The honest tradeoff: this is real infrastructure with a real learning curve, and the day it breaks there is no separate platform team to page, because the platform team is whoever is on engineering that week. The bet is that the cost of learning Terraform and GitOps once is smaller than the cost of hand-managed infrastructure nobody can reason about later. For a product meant to run for years and scale on a creator’s schedule, that math works. For a weekend prototype it would be madness.
What I actually believe about all this
None of these decisions are clever for the sake of being clever. Each is a bet that the upfront cost buys a maintenance discount over the life of the product, and a bet that the way we mean to grow, one creator at a time in unpredictable bursts, is better served by a system that can flex than by one that is merely simple.
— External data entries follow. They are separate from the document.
Computed values

Formula & Space group & Functional & Remark & Result \\
\hline
Mn3Pd12Ga & P4/mmm & DFT-r2SCAN & - & second-order elastic constant C11 198 GPa; second-order elastic constant C12 148 GPa; second-order elastic constant C13 148 GPa; second-order elastic constant C33 199 GPa; second-order elastic constant C44 78.6 GPa; second-order elastic constant C66 78.3 GPa \\
La₂NiSi₃ & Fmmm & DFT-r2SCAN & - & second-order elastic constant C44 59.2 GPa; second-order elastic constant C55 69.1 GPa; second-order elastic constant C66 61.8 GPa \\
CaAl₁₂Si₄O₂₇ & P3̄ & DFT-r2SCAN & - & second-order elastic constant C11 421 GPa; second-order elastic constant C12 140 GPa; second-order elastic constant C13 121 GPa; second-order elastic constant C33 418 GPa; second-order elastic constant C44 137 GPa; second-order elastic constant C14 -3.8 GPa \\
NiIrSbO6 & P42nm & r2SCAN+U & - & second-order elastic constant C11 269 GPa; second-order elastic constant C12 186 GPa; second-order elastic constant C13 152 GPa; second-order elastic constant C33 449 GPa; second-order elastic constant C44 111 GPa; second-order elastic constant C66 197 GPa \\
Na₅WO₄N & Cmc2₁ & DFT-r2SCAN & - & second-order elastic constant C44 38.8 GPa; second-order elastic constant C55 28.2 GPa; second-order elastic constant C66 46.1 GPa \\
MgCr₂F₁₂ & P1̄ & r2SCAN+U+rVV10 & - & second-order elastic constant C45 -1.9 GPa; second-order elastic constant C46 -0.9 GPa; second-order elastic constant C56 -1.6 GPa \\
Rb₂Zn₅Sb₄ & Cmcm & r2SCAN+rVV10 & - & second-order elastic constant C44 15.6 GPa; second-order elastic constant C55 21.9 GPa; second-order elastic constant C66 21.8 GPa \\
Sc₂CuSb₄ & P4̄m2 & DFT-r2SCAN & - & second-order elastic constant C11 129 GPa; second-order elastic constant C12 70.0 GPa; second-order elastic constant C13 46.0 GPa; second-order elastic constant C33 107 GPa; second-order elastic constant C44 24.2 GPa; second-order elastic constant C66 47.0 GPa \\
Y₅Bi₄Se & I4/m & r2SCAN+rVV10 & - & second-order elastic constant C16 19.0 GPa \\
UPd5Al2 & I4/mmm & DFT-r2SCAN & - & second-order elastic constant C11 212 GPa; second-order elastic constant C12 118 GPa; second-order elastic constant C13 121 GPa; second-order elastic constant C33 197 GPa; second-order elastic constant C44 63.8 GPa; second-order elastic constant C66 49.6 GPa \\
HfRh₄Zn₃ & R3̄m & DFT-r2SCAN & - & second-order elastic constant C11 308 GPa; second-order elastic constant C12 148 GPa; second-order elastic constant C13 128 GPa; second-order elastic constant C33 338 GPa; second-order elastic constant C44 66.4 GPa; second-order elastic constant C14 -19.4 GPa \\
Ca₃MgCu₃ & Cmcm & DFT-r2SCAN & - & second-order elastic constant C44 17.4 GPa; second-order elastic constant C55 22.3 GPa; second-order elastic constant C66 26.2 GPa \\
La₂SnAs & Cmcm & r2SCAN+rVV10 & - & second-order elastic constant C44 22.9 GPa; second-order elastic constant C55 67.5 GPa; second-order elastic constant C66 29.3 GPa \\
K3YF6 & P21/c & DFT-r2SCAN & - & second-order elastic constant C11 53.0 GPa; second-order elastic constant C12 31.1 GPa; second-order elastic constant C13 21.6 GPa; second-order elastic constant C22 63.7 GPa; second-order elastic constant C23 21.2 GPa; second-order elastic constant C33 51.4 GPa \\
CaLa5Sn3 & P63/mcm & DFT-r2SCAN & - & second-order elastic constant C11 78.8 GPa; second-order elastic constant C12 40.9 GPa; second-order elastic constant C13 19.1 GPa; second-order elastic constant C33 96.3 GPa; second-order elastic constant C44 26.1 GPa \\
SrCaAg & C2/m & DFT-r2SCAN & - & second-order elastic constant C46 -0.7 GPa \\
Na₆MnO₄ & P6₃mc & r2SCAN+U & - & second-order elastic constant C11 92.6 GPa; second-order elastic constant C12 51.7 GPa; second-order elastic constant C13 31.4 GPa; second-order elastic constant C33 108 GPa; second-order elastic constant C44 26.9 GPa \\
SrCuZn & C2/m & DFT-r2SCAN & - & second-order elastic constant C46 3.6 GPa \\
CaLaCoFeO₆ & Pc & r2SCAN+U & - & second-order elastic constant C44 97.0 GPa; second-order elastic constant C55 94.2 GPa; second-order elastic constant C66 75.8 GPa; second-order elastic constant C15 -0.9 GPa; second-order elastic constant C25 0.5 GPa; second-order elastic constant C35 -0.5 GPa \\
KZnInCl₄ & P2₁/m & r2SCAN+rVV10 & - & second-order elastic constant C44 6.2 GPa; second-order elastic constant C55 9.9 GPa; second-order elastic constant C66 1.0 GPa; second-order elastic constant C15 -7.2 GPa; second-order elastic constant C25 0.6 GPa; second-order elastic constant C35 3.0 GPa \\
Sr₂FeVO₆ & P4/mmm & r2SCAN+U & - & second-order elastic constant C11 299 GPa; second-order elastic constant C12 107 GPa; second-order elastic constant C13 103 GPa; second-order elastic constant C33 276 GPa; second-order elastic constant C44 105 GPa; second-order elastic constant C66 114 GPa \\
Zn2(SO3)(SO4) & P-1 & DFT-r2SCAN & - & second-order elastic constant C11 73.4 GPa; second-order elastic constant C12 64.9 GPa; second-order elastic constant C13 49.9 GPa; second-order elastic constant C22 108 GPa; second-order elastic constant C23 59.0 GPa; second-order elastic constant C33 146 GPa \\
In2Ga6Sn & P-3m1 & DFT-r2SCAN & elastically unstable & second-order elastic constant C11 65.4 GPa; second-order elastic constant C12 47.6 GPa; second-order elastic constant C13 35.6 GPa; second-order elastic constant C33 85.8 GPa; second-order elastic constant C44 -1.6 GPa; second-order elastic constant C14 -3.9 GPa \\
Y₂Cu₃Ga₅ & P4̄m2 & DFT-r2SCAN & - & second-order elastic constant C11 170 GPa; second-order elastic constant C12 45.4 GPa; second-order elastic constant C13 74.0 GPa; second-order elastic constant C33 159 GPa; second-order elastic constant C44 40.3 GPa; second-order elastic constant C66 42.6 GPa \\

Calculations on the reaction Ru(tmm)(CO)3 → Ru(tmm)(CO)2* + CO (Ru(tmm)(CO)3 = tricarbonyl(trimethylenemethane)ruthenium) at a full inhibitor layer of pivalic acid (bound by tBuCOOH + OH* → C5H9O2* + H2O; 2.8 per nm²) on OH-terminated amorphous SiO2 (4.1 OH nm⁻²) (1.45 nm² supercell, gas pressure 10 Pa) with transition-state theory on HSE06-D3(BJ)//r2SCAN+rVV10 (remark: not checked against measurements; one patch of a glass that a learned potential made; the slab has a lower form; with estimated vibrations) yield a log10(net TOF / s⁻¹) at 150 °C, without competing reactions of -26.8, a log10(net TOF / s⁻¹) at 250 °C, without competing reactions of -22.0 and a log10(net TOF / s⁻¹) at 350 °C, without competing reactions of -18.7.
With transition-state theory on optB88-vdW//r2SCAN+rVV10, we obtain for the reaction MoO2Cl2 → MoO2Cl2* (between the inhibitors) at a full inhibitor layer of butylamine (bound by BuNH2 → C4H10N* + ½ H2; 5.6 per nm²) on TiN (100), bare (1.78 nm² supercell, gas pressure 10 Pa) (remark: not checked against measurements; from a constrained structure, not a true saddle; the top may be a constrained point on the way into the layer; with estimated vibrations) a log10(net TOF / s⁻¹) at 250 °C, without competing reactions of -0.6, a log10(net TOF / s⁻¹) at 400 °C, without competing reactions of -0.6 and a log10(net TOF / s⁻¹) at 550 °C, without competing reactions of -0.5.
With transition-state theory on HSE06-D3(BJ)//r2SCAN+rVV10, we obtain for the reaction MoCl5 → MoCl4(NH)* + Cl* (in which its Mo-Cl bond parts, with what it took from the surface in brackets) on AlN(0001) with three NH2 and one NH3 per four surface Al atoms (1.00 nm² supercell, gas pressure 10 Pa) (remark: r2SCAN+rVV10 missed its lab check on sticking probabilities; includes a surface proton's move; other bonds change too; the polar slab has an unscreened field; with estimated vibrations) a log10(net TOF / s⁻¹) at 150 °C, without competing reactions of -6.0, a log10(net TOF / s⁻¹) at 250 °C, without competing reactions of -2.5, a log10(net TOF / s⁻¹) at 350 °C, without competing reactions of -2.0 and a log10(net TOF / s⁻¹) at 450 °C, without competing reactions of -2.0.
Calculations on the reaction [C11H19O2]* + HfCl4 → Cl* + [C11H19O2]HfCl3 at a full inhibitor layer of 2,2,6,6-tetramethyl-3,5-heptanedione (enol) (bound by Hthd + NH2* → C11H19O2* + NH3; 1.7 per nm²) on amorphous Si3N4 surface with 4.3 NH2 nm⁻² and 4.3 NH nm⁻² (1.16 nm² supercell, gas pressure 10 Pa) with transition-state theory on HSE06-D3(BJ)//r2SCAN+rVV10 (remark: not checked against measurements; from a constrained structure, not a true saddle; its edge-sharing tetrahedra may be unusually reactive; one patch of a glass that a learned potential made; the final products' energy is unknown; the slab has a lower form; with estimated vibrations) yield a log10(net TOF / s⁻¹) at 150 °C, without competing reactions of -34.8, a log10(net TOF / s⁻¹) at 250 °C, without competing reactions of -28.5 and a log10(net TOF / s⁻¹) at 350 °C, without competing reactions of -24.2.
With transition-state theory on optB88-vdW//r2SCAN+rVV10, we obtain for the reaction O-H* + MoCl5 → O-MoCl4* + HCl at a full inhibitor layer of butylphosphonic acid (bound by BuPO3H2 + OH* → PC4H10O3* + H2O; 1.4 per nm²), less one molecule per cell, on a-WO3 with 4.1 OH/nm² (W native oxide model) (1.46 nm² supercell, gas pressure 10 Pa) (remark: not checked against measurements; one patch of a glass that a learned potential made; with estimated vibrations) a log10(net TOF / s⁻¹) at 250 °C, without competing reactions of 3.8, a log10(net TOF / s⁻¹) at 400 °C, without competing reactions of 2.9 and a log10(net TOF / s⁻¹) at 550 °C, without competing reactions of 2.2.
With transition-state theory on optB88-vdW//r2SCAN+rVV10, we obtain for the reaction MoO2(acac)2 → C10H13MoO6* + H* (by C-H scission; MoO2(acac)2 = bis(acetylacetonato)dioxomolybdenum) at a full inhibitor layer of bis(dimethylamino)dimethylsilane (bound by SiMe2(NMe2)2 → SiC6H17N2* + ½ H2; 2.0 per nm²) on clean Mo(110) surface (1.54 nm² supercell, gas pressure 10 Pa) (remark: not checked against measurements; a product has no bond to the surface, and might desorb; assumes that the H is carried off; the adsorbed precursor is ionized, so this holds only at about one per cell; the inhibitors move aside, over an unknown barrier; with estimated vibrations) a log10(net TOF / s⁻¹) at 150 °C, without competing reactions of -0.3, a log10(net TOF / s⁻¹) at 250 °C, without competing reactions of -0.7 and a log10(net TOF / s⁻¹) at 350 °C, without competing reactions of -1.4.
Calculations on the reaction Mo(MeCp)(CO)2(NO) → O* + C8H7MoNO2* (Mo(MeCp)(CO)2(NO) = dicarbonyl(methylcyclopentadienyl)(nitrosyl)molybdenum) at a full inhibitor layer of acetylacetone (enol) (bound by Hacac → C5H7O2* + ½ H2; 2.7 per nm²), less one molecule per cell, on clean W(110) surface (1.48 nm² supercell, gas pressure 10 Pa) with transition-state theory on rev-vdW-DF2//r2SCAN+rVV10 (remark: not checked against measurements; from a constrained structure, not a true saddle; with estimated vibrations) yield a log10(net TOF / s⁻¹) at 150 °C, without competing reactions of 4.2, a log10(net TOF / s⁻¹) at 250 °C, without competing reactions of 4.2 and a log10(net TOF / s⁻¹) at 350 °C, without competing reactions of 4.1.
With transition-state theory on optB88-vdW//r2SCAN+rVV10, we obtain for the reaction [C5H13O2Si]* + Ru(tmm)(CO)3 → [C5H13O2Si]Ru(tmm)(CO)2* + CO (Ru(tmm)(CO)3 = tricarbonyl(trimethylenemethane)ruthenium) at a full inhibitor layer of trimethoxy(propyl)silane (bound by Si(nPr)(OMe)3 + H* → SiC5H13O2* + CH4O; 2.0 per nm²) on OH-terminated amorphous TiO2 (4.1 OH nm⁻²) (1.46 nm² supercell, gas pressure 10 Pa) (remark: not checked against measurements; an unconfirmed saddle; one patch of a glass that a learned potential made; with estimated vibrations) a log10(net TOF / s⁻¹) at 150 °C, without competing reactions of -10.3, a log10(net TOF / s⁻¹) at 250 °C, without competing reactions of -8.5 and a log10(net TOF / s⁻¹) at 350 °C, without competing reactions of -7.3.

The vision these bets serve is my co-founder’s as much as mine, and the cost of getting them wrong is carried by everyone who touches the code, me most of all as the person who chose them.
Some are unambiguous wins. The single workspace with a shared common crate is the thing that keeps a many-service backend tractable for a small team, especially one whose members change. The Postgres and DynamoDB split has held up under exactly the workload shapes it was designed for.
Some I am honest about. Rust slows down early iteration and fights the very “spin it up fast” goal I used to justify it. Two databases means no joins across the boundary. The frontend carries orchestration a purist would push down. The async-Diesel migration cost real time and left scars in the repo. And the biggest one: a lot of this is built for a flood that has not arrived yet. Designing for the day a creator brings a million fans is prudent if that day comes and premature if it does not, and we will not know which until it does.
If there is a single thread running through all of it, it is this: an architecture is not just how a system runs, it is where a team’s knowledge lives once the people who wrote it move on. Every piece of complexity I added is complexity someone has to carry, so each one had better be defensible out loud. This post is me defending them out loud. Some I would say again with full conviction. A couple I say with a wince. That, I think, is the honest state of any real system.